Photorealistic glass-sphere liquidity pool linked to 50+ blockchain icons around a futuristic newsroom.

Euclid’s core proposition stems from a concrete operational idea: generating, coordinating, and optimizing liquidity from a unified layer. This layer would function as a common point that applications can access permissionlessly, regardless of the underlying blockchain.

To achieve this, Euclid relies on a proprietary framework called LiquiSync, designed to standardize liquidity access across heterogeneous environments such as EVM, Solana, and Cosmos chains. From a dApp perspective, this eliminates the need for multiple network-specific integrations and reduces operational complexity to a single point of connection.

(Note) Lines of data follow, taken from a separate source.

Within r2SCAN+rVV10, the 121Sb Mössbauer spectrum of Tb4Sb3 (I-43d) is found to have an isomer shift against InSb (Sb) of 1.67 mm/s, a quadrupole coupling (Sb) of -3.60 mm/s, a field gradient Vzz (Sb) of 8.21 ×10²¹ V/m² and a field gradient's asymmetry (Sb) of 0.00.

Computed values

* Sr [R-3m]: r2SCAN volume 56.6 Å³ per atom [measured: Sr (Fm-3m): volume = 56.32 Å³/atom (diffraction)]
* C7H8AgN3O4 [P-1]: r2SCAN+rVV10 electrons per atom (filled shells, N 2p) 2.9, band centre from the valence band top (filled shells, N 2p) -5.84 eV, electrons per atom (filled shells, H 1s) 0.6, band centre from the valence band top (filled shells, H 1s) -5.94 eV
* CoSbF5 [C2/c]: r2SCAN+U electron mass (at 8° from [10−1]) 4.8 m_e, electron mass (at 12° from [101]) 7.9 m_e, electron mass (along b) 10 m_e
* Ni2Te3O8 [C2/c]: r2SCAN+U largest spin moment within a sphere 1.70 μB, best other order less best altermagnet -4.9 meV per magnetic atom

Computed values

Task: estimate the r2SCAN with semicore states result for a Ga atom (bonded to 4 O at 1.84 to 1.89 Å) (the higher in coupling of 2 such) in a-InGaZnO4 (cooling rate 270 K/ps) (no defects, quench #1) (remark: such values missed their lab check; a learned potential made the glass).
Answer: ⁷¹Ga C_Q 15.2 MHz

Crystal & Space group & Theory & Remark & Alloy formation enthalpy from the C2/m parent compounds Ga2Te5 and Ga2S5 [meV atom⁻¹] \\
\hline
Ga2Te2S3 & C2/m & rev-vdW-DF2 & doubtful: the cell and its end members may not have kept one structure & -4.774 \\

Calculated properties

Ca₃N₂Sn₃Sr₄ [Cmmm, #65], (021) slab, outermost layer Sr, subsurface CaN and, on the other side, outermost layer Sr, subsurface Sn
functional: DFT (r2SCAN)
mean surface energy: 0.75 J/m²
mean tensile surface stress averaged over directions: 0.6 N/m

Fe₂Ga₃Ti₃ [P-62m, #189], (11-20) slab, outermost layer 2 Ti, subsurface Ga and, on the other side, outermost layer Ti, subsurface 2 Fe
functional: DFT (r2SCAN)
mean surface energy: 1.74 J/m²
mean tensile surface stress averaged over directions: 1.2 N/m

Y6C2PSe3 [C2/m], (001) surface, ending in P over Y and, on the other side, ending in Y over Se
functional: DFT (r2SCAN)
mean surface energy: 1.68 J/m²
mean tensile surface stress averaged over directions: 1.0 N/m

Ag₂AlGaSe₄ [I-4, #82], (110) slab, outermost layer Se, subsurface AgAl and, on the other side, outermost layer Se, subsurface AgGa
functional: r2SCAN+rVV10
mean surface energy: 0.51 J/m²
mean tensile surface stress averaged over directions: 0.8 N/m

Al₂O₁₅Ti₇ [C2/m, #12], (100) slab, outermost layer O, subsurface O and Al and, on the other side, outermost layer O, subsurface TiO
functional: DFT (r2SCAN)
mean surface energy: 1.12 J/m²
mean tensile surface stress averaged over directions: 0.0 N/m

Al₈Cu₄U [I4/mmm, #139], (101) slab, outermost layer a half-occupied layer of Al, subsurface Al and Cu₂Al₂ and, on the other side, outermost layer a half-occupied layer of Al, subsurface UCu₂Al₂
functional: DFT (r2SCAN)
mean surface energy: 1.40 J/m²
mean tensile surface stress averaged over directions: 1.6 N/m

shandite Co₃In₂S₂, (10-11) slab, outermost layer CoIn, subsurface S and, on the other side, outermost layer S, subsurface Co₂In
functional: DFT (r2SCAN)
mean surface energy: 1.20 J/m²
mean tensile surface stress averaged over directions: 0.5 N/m

S₅Ta₃ [P1, #1], (1-13) slab, outermost layer 2 S (out of 5 S), subsurface 5 Ta and, on the other side, outermost layer 3 S (out of 5 S), subsurface TaS₅, pattern: 2 of 2 that end so
functional: DFT (r2SCAN)
mean surface energy: 1.17 J/m²
mean tensile surface stress averaged over directions: 1.3 N/m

At the core of the system, the protocol combines an adaptive AMM with an internal order book, aiming to internalize price discovery. By concentrating liquidity and matching in a single layer, Euclid aims to reduce slippage and routing inefficiencies that arise when liquidity is fragmented across multiple pools and chains.

A key design element is the bridgeless settlement model. Euclid presents this approach as a way to reduce both gas costs and liquidity rebalancing needs, while also eliminating one of the most common attack surfaces in the crypto ecosystem.

If this model is implemented as described, cross-chain interoperability would become an abstract problem for applications. dApps could operate across multiple ecosystems without directly managing cross-chain transfers, significantly simplifying the development and deployment of complex DeFi products.

Euclid’s plans and protocol funding

Euclid plans to introduce a native token, $EUCL, designed to capture the value generated by protocol activity. In the proposed model, fees fuel rewards for liquidity providers (LPs); staking $EUCL offers fee discounts, governance participation, and additional rewards.

From the protocol’s perspective, these incentives aim to align liquidity providers, traders, and governance, increasing pool depth and improving execution conditions. In theory, more consolidated liquidity should translate into less slippage and more efficient pricing for both spot and derivatives trading.

Regarding funding, the project closed a $3.5 million investment round, with an extension that raised the total to $4.1 million, backed by strategic investors such as KuCoin Ventures, Gate Ventures, 0G Labs, Atom Accelerator DAO, and Kahuna Ventures. The team states that these funds will be used for the development of the Liquidity Consensus Layer and the roadmap to the mainnet.